*INSTRUCTIONS FOR THE TASK*. Retype exactly the lines below, beginning with the first and ending with the line where "eV/Å unless a" appears.
**** DATA BELOW ****
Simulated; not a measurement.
{"title": "SiHCl(g) + H* → SiH₂Cl*, at a surface Ge atom next to Ge on H-covered Si(001)-2×1", "sort": "insertion in a surface bond", "process": "epitaxy on Si from the vapour, or its doping, pretreatment or contamination", "equation": "SiHCl(g) + H* → SiH₂Cl*", "surface": "H-covered Si(001)-2×1: rows of dimers, eight to a cell. Each dangling bond bears H. The site is the two atoms of one dimer (Ge and Ge), which each bear H. The step takes place at the first of those two atoms. In the equation, * marks a group on the surface.", "molecules": ["chlorosilylene"], "series": [{"series": "insertion in a surface bond, as the reaction changes (crystal: Si; face: (001)-2×1; cover of the other sites: H; at a surface Ge atom next to Ge)", "what_changes": "the reaction", "here": "SiHCl(g) + H* → SiH₂Cl*"}, {"series": "insertion in a surface bond, as the site's atoms change (reaction: SiHCl(g) + H* → SiH₂Cl*; crystal: Si; face: (001)-2×1; cover of the other sites: H)", "what_changes": "the site's atoms", "here": "at a surface Ge atom next to Ge"}], "method": {"slab": "The slab has 7 atomic layers, and was built at the bulk's r²SCAN+rVV10 lattice constants. Its lowest two layers are held, as is the underside's ending of H. The top's reconstruction and cover were chosen, and weren't tested against others. For this record DFT relaxed all but the 64 held atoms of the slab's 160 (Ge₂Si₁₁₀H₄₈), in a periodic cell of 15.37 by 15.37 Å at 90° (2.36 nm²) that is 27.5 Å high.", "dft": "Plane-wave PAW DFT in our DFT code, with a cutoff of 510 eV (around which the plane waves fade out), the single k-point (0.25, 0.25), Gaussian smearing of 0.02 eV and a dipole correction. Each gas is one molecule in a box, at the same cutoff. Structures were converged on r²SCAN+rVV10's own forces, to 0.03 eV/Å unless a 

["O61–N106 at 1.43 Å", "O99–N106 at 1.45 Å"], "other_minima": [{"uncorrected_energy_over_this_in_hse06_ev": 0.13, "unpaired_electrons": 2}, {"uncorrected_energy_over_this_in_hse06_ev": 1.06, "unpaired_electrons": 0}], "unpaired_electrons_tried_in_either_method": [0, 2], "starts": {"HSE06": 4, "r²SCAN": 28}, "largest_force_ev_per_angstrom": 0.015, "relaxed_positions_of_atoms_that_moved_over_0.15_angstrom": {"La1": [8.54, 5.43, 1.16], "La5": [11.73, 8.33, 2.01], "La6": [4.39, 2.09, 0.16], "La9": [6.04, 7.84, 11.15], "La10": [8.11, 8.49, 8.24], "La11": [1.67, 0.37, 9.86], "La12": [5.74, 8.83, 5.07], "La14": [8.32, 4.93, 9.44], "La15": [11.4, 6.67, 7.58], "La16": [10.38, 9.23, 5.16], "La17": [0.89, 4.06, 10.42], "La24": [5.27, -1.06, 9.22], "La27": [1.37, 10.59, 6.36], "La31": [2.84, 10.17, 3.02], "La32": [2.6, 7.99, 8.37], "La33": [8.12, 10.71, 11.16], "La34": [2.27, 6.94, 4.68], "La37": [10.38, 2.72, 7.8], "La38": [-0.44, 4.31, 4.08], "La39": [3.48, 0.25, 6.27], "La40": [2.19, 7.88, -0.73], "O43": [1.07, 5.22, 5.79], "O47": [8.32, 8.44, 11.54], "O51": [7.02, 7.48, 3.6], "O53": [9.6, 6.87, 8.98], "O55": [0.3, 11.59, 8.31], "O57": [3.86, 5.71, 12.65], "O58": [6.36, 10.7, 3.7], "O60": [11.9, 2.34, 10.82], "O61": [3.44, 11.43, 7.62], "O62": [9.58, 5.02, 11.35], "O64": [3.18, -0.47, 2.39], "O65": [0.73, 6.03, 2.98], "O66": [4.06, 6.89, 9.88], "O68": [1.02, 8.94, 3.85], "O69": [3.76, 7.16, 6.52], "O70": [6.86, 7.34, 6.52], "O71": [14.27, 14.38, 7.24], "O73": [6.56, 9.67, 9.47], "O77": [0.84, 5.62, 12.32], "O78": [6.49, 1.16, 0.96], "O79": [6.01, 2.87, 11.53], "O82": [12.54, 7.28, 9.72], "O83": [5.71, 0.3, 7.19], "O85": [0.73, 8.32, 6.72], "O86": [6.78, 7.06, 0.61], "O90": [9.99, 6.95, 5.59], "O91": [10.99, 11.42, 5.76], "O96": [4.1, 8.25, 3.53], "O97": [8.44, 10.29, 6.45], "O99": [3.82, 10.31, 5.71], "O101": [9.96, 9.72, 2.99], "O104": [2.81, 4.27, 8.96], "N106": [3.76, 10.13, 7.15]}}, {"charge": "0", "unpaired_electrons": 1, "carriers": "on or beside the defect", "lowest_of_the_charges_tried_at_fermi_levels": "above 2.08 eV and below 2.28 eV", "formation_energy_in_hse06_ev": 2.64, "formation_energy_in_r2scan_ev": 2.58, "bonds_of_the_added_N": "O at 1.36, La at 2.83, La at 2.97 Å", "new_bonds_between_anions": ["O61–N106 at 1.36 Å"], "atoms_with_most_spin": [{"atom": "N106", "spin": 0.72}, {"atom": "O61", "spin": 0.23, "from_the_added_atom_angstrom": 1.4, "bonds": "N at 1.36, La at 2.56, La at 2.60, La at 2.65, La at 2.81 Å"}], "other_minima": [{"uncorrected_energy_over_this_in_hse06_ev": 0.08, "unpaired_electrons": 1}], "unpaired_electrons_tried_in_either_method": [1, 3], "starts": {"HSE06": 2, "r²SCAN": 24}, "largest_force_ev_per_angstrom": 0.016, "relaxed_positions_of_atoms_that_moved_over_0.15_angstrom": {"La4": [2.07, 3.7, 7.05], "La9": [6.09, 7.76, 11.21], "La10": [8.08, 8.42, 8.24], "La12": [5.9, 9.14, 5.0], "La14": [8.41, 4.93, 9.52], "La15": [11.32, 6.76, 7.56], "La16": [9.54, 9.48, 5.0], "La20": [7.89, 5.81, 5.19], "La21": [7.58, 12.45, 4.82], "La22": [10.44, 7.29, 11.28], "La24": [5.31, -1.14, 9.08], "La26": [5.26, 6.58, 2.31], "La29": [4.48, 4.34, 10.73], "La32": [2.63, 7.85, 8.38], "La33": [8.15, 10.68, 11.1], "La34": [2.21, 6.88, 4.76], "La37": [10.46, 2.76, 7.74], "La38": [-0.42, 4.15, 3.97], "La39": [3.44, 0.34, 6.15], "La40": [2.25, 7.86, -0.72], "La42": [5.34, 5.87, 7.71], "O43": [0.74, 5.15, 5.72], "O47": [8.36, 8.4, 11.55], "O49": [8.14, 11.2, 1.1], "O50": [2.93, 2.34, 5.12], "O51": [7.15, 7.51, 3.64], "O52": [9.16, 4.67, 3.53], "O53": [9.63, 6.87, 9.09], "O56": [11.4, 2.66, 5.53], "O57": [3.93, 5.72, 12.72], "O58": [7.58, 10.33, 3.84], "O59": [8.87, 4.32, 7.16], "O60": [11.9, 2.24, 10.73], "O64": [3.27, -0.14, 2.01], "O65": [0.74, 6.05, 3.02], "O66": [4.14, 6.82, 9.94], "O69": [3.23, 6.13, 6.81], "O70": [6.56, 7.46, 6.55], "O71": [14.23, 14.51, 7.24], "O72": [5.41, 10.31, 0.32], "O73": [6.5, 9.66, 9.6], "O74": [6.43, 4.47, 2.76], "O82": [12.56, 7.34, 9.72], "O85": [0.97, 8.16, 6.77], "O89": [9.78, -0.53, 12.22], "O90": [9.52, 7.46, 6.1], "O96": [4.2, 8.31, 3.72], "O101": [10.19, 9.8, 2.83], "O104": [2.78, 4.18, 9.19], "N106": [3.9, 9.99, 7.02]}}, {"charge": "−1", "unpaired_electrons": 0, "carriers": "on or beside the defect", "lowest_of_the_charges_tried_at_fermi_levels": "above 2.28 eV and below 3.07 eV", "formation_energy_in_hse06_ev": 4.92, "formation_energy_in_r2scan_ev": 3.94, "correction_included_in_hse06_ev": 0.0, "bonds_of_the_added_N": "O at 1.49, La at 2.51, La at 2.56, La at 2.58, La at 2.62 Å", "new_bonds_between_anions": ["O61–N106 at 1.49 Å"], "other_minima": [{"uncorrected_energy_over_this_in_hse06_ev": 0.21, "unpaired_electrons": 0}], "unpaired_electrons_tried_in_either_method": [0, 2], "starts": {"HSE06": 3, "r²SCAN": 29}, "largest_force_ev_per_angstrom": 0.048, "relaxed_positions_of_atoms_that_moved_over_0.15_angstrom": {"La12": [5.75, 8.97, 5.14], "La32": [3.27, 8.65, 8.16], "La39": [3.55, -0.01, 6.12], "O47": [8.24, 8.49, 11.44], "O60": [11.89, 2.29, 10.81], "O61": [3.33, 11.26, 7.46], "O69": [4.11, 7.35, 6.38], "O71": [13.43, 14.42, 7.21], "O72": [5.41, 10.42, 0.23], "O73": [6.22, 9.69, 9.56], "O97": [8.12, 10.47, 6.83], "O99": [5.04, 11.36, 3.89], "N106": [4.25, 10.41, 6.67]}}, {"charge": "−2", "unpaired_electrons": 1, "carriers": "on or beside the defect", "formation_energy_in_hse06_ev": 8.4, "formation_energy_in_r2scan_ev": 6.67, "correction_included_in_hse06_ev": 0.1, "bonds_of_the_added_N": "La at 2.36, La at 2.43, La at 2.50, La at 2.69 Å", "atoms_with_most_spin": [{"atom": "N106", "spin": 0.76}, {"atom": "O61", "spin": 0.16, "from_the_added_atom_angstrom": 2.3, "bonds": "La at 2.40, La at 2.41, La at 2.51, La at 2.80, La at 2.88 Å"}], "other_minima": [{"uncorrected_energy_over_this_in_hse06_ev": 0.26, "unpaired_electrons": 1}], "unpaired_electrons_tried_in_either_method": [1], "starts": {"HSE06": 2, "r²SCAN": 25}, "largest_force_ev_per_angstrom": 0.041, "relaxed_positions_of_atoms_that_moved_over_0.15_angstrom": {"La32": [3.37, 8.79, 8.09], "La39": [3.62, -0.15, 6.17], "O47": [8.24, 8.48, 11.55], "O50": [3.09, 2.07, 5.28], "O57": [4.24, 5.98, 12.36], "O60": [11.86, 2.34, 10.93], "O61": [3.03, 11.5, 7.45], "O66": [4.11, 7.07, 9.56], "O69": [4.09, 7.34, 6.37], "O71": [13.22, 14.57, 7.34], "O72": [5.33, 10.36, 0.31], "O73": [6.31, 9.75, 9.68], "O91": [10.77, 11.29, 5.64], "O97": [8.29, 10.39, 6.78], "O99": [5.04, 11.27, 3.88], "N106": [4.88, 10.25, 6.74]}}, {"charge": "−3", "unpaired_electrons": 0, "lowest_of_the_charges_tried_at_fermi_levels": "above 3.07 eV", "formation_energy_in_hse06_ev": 11.07, "formation_energy_in_r2scan_ev": 8.53, "correction_included_in_hse06_ev": 0.36, "bonds_of_the_added_N": "La at 2.28, La at 2.34, La at 2.49, La at 2.52 Å", "unpaired_electrons_tried_in_either_method": [0], "starts": {"HSE06": 1, "r²SCAN": 12}, "largest_force_ev_per_angstrom": 0.04, "relaxed_positions_of_atoms_that_moved_over_0.15_angstrom": {"La9": [5.91, 7.77, 11.5], "La10": [7.81, 8.61, 8.47], "La12": [5.92, 8.87, 5.29], "La24": [5.16, -1.04, 9.21], "La26": [5.31, 6.59, 2.31], "La28": [3.44, 10.71, 11.62], "La31": [3.25, 10.08, 2.78], "La36": [7.96, 8.94, 1.93], "O47": [8.12, 8.54, 11.5], "O60": [11.81, 2.31, 10.8], "O61": [3.13, 11.35, 7.29], "O64": [3.3, -0.22, 1.97], "O68": [1.44, 9.01, 3.83], "O69": [4.04, 7.28, 6.41], "O70": [7.13, 7.19, 6.64], "O71": [13.34, 14.52, 7.21], "O72": [5.63, 9.69, 1.39], "O73": [5.72, 10.18, 10.77], "O74": [6.48, 4.35, 2.81], "O81": [3.6, -0.09, 10.75], "O84": [6.81, 6.71, 9.58], "O85": [1.24, 8.3, 6.79], "O86": [6.99, 6.91, 0.69], "O91": [10.8, 11.3, 5.59], "O96": [4.25, 8.24, 3.72], "O97": [8.5, 10.2, 6.79], "O100": [2.48, 9.47, 0.69], "O102": [9.65, 10.12, 9.54], "N106": [5.6, 9.53, 7.68]}}]}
****
*RESULT OF THE EXERCISE*.
Simulated; not a measurement.
{"title": "SiHCl(g) + H* → SiH₂Cl*, at a surface Ge atom next to Ge on H-covered Si(001)-2×1", "sort": "insertion in a surface bond", "process": "epitaxy on Si from the vapour, or its doping, pretreatment or contamination", "equation": "SiHCl(g) + H* → SiH₂Cl*", "surface": "H-covered Si(001)-2×1: rows of dimers, eight to a cell. Each dangling bond bears H. The site is the two atoms of one dimer (Ge and Ge), which each bear H. The step takes place at the first of those two atoms. In the equation, * marks a group on the surface.", "molecules": ["chlorosilylene"], "series": [{"series": "insertion in a surface bond, as the reaction changes (crystal: Si; face: (001)-2×1; cover of the other sites: H; at a surface Ge atom next to Ge)", "what_changes": "the reaction", "here": "SiHCl(g) + H* → SiH₂Cl*"}, {"series": "insertion in a surface bond, as the site's atoms change (reaction: SiHCl(g) + H* → SiH₂Cl*; crystal: Si; face: (001)-2×1; cover of the other sites: H)", "what_changes": "the site's atoms", "here": "at a surface Ge atom next to Ge"}], "method": {"slab": "The slab has 7 atomic layers, and was built at the bulk's r²SCAN+rVV10 lattice constants. Its lowest two layers are held, as is the underside's ending of H. The top's reconstruction and cover were chosen, and weren't tested against others. For this record DFT relaxed all but the 64 held atoms of the slab's 160 (Ge₂Si₁₁₀H₄₈), in a periodic cell of 15.37 by 15.37 Å at 90° (2.36 nm²) that is 27.5 Å high.", "dft": "Plane-wave PAW DFT in our DFT code, with a cutoff of 510 eV (around which the plane waves fade out), the single k-point (0.25, 0.25), Gaussian smearing of 0.02 eV and a dipole correction. Each gas is one molecule in a box, at the same cutoff. Structures were converged on r²SCAN+rVV10's own forces, to 0.03 eV/Å unless a 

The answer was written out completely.